* **PASSAGE SHOWN**
# # # #
I was told by a commercial rock tumbler that he uses the green grade. supposed to be the best, but costs more.
Mohs on black is 9.2 and green 9.3 if memory serves. Increased cost may not be worth the tiny increase in grind.
He used the green. He purchased the green and his tumbling machines out of China. His name is
stonemaster499. His shop was in Madagascar.
Side note:
Nice SG chart
www.gemselect.com/gem-info/specific-gravity.phpZircon is the dense one. But almandine garnet is the cheapest yet high on the density scale.
Diamond is 3.5. Guessing synthetic diamond is 3.5. SiC is 3.4. SO, clay/kitty litter slurry will float the diamonds with no problem.
With 3.4 SG separating grit from a load of 2.7 SG quartz is easy with a lot of water.
# # # #
* **TASK REQUIREMENTS**
Name every material for which the post on rock tumbling above states or guesses a specific gravity (SG) figure.

* **DATA SHOWN**
# # # #
Relaxed structures: Ni2CuAl2

In Ni2CuAl2, every Ni atom was replaced by Rh or Pt. Each began in the structure of Ni2CuAl2, and the atoms and the lattice relaxed within its symmetry.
# # # #
* **THE ANSWER**
The materials are diamond, synthetic diamond, SiC (the grit) and quartz.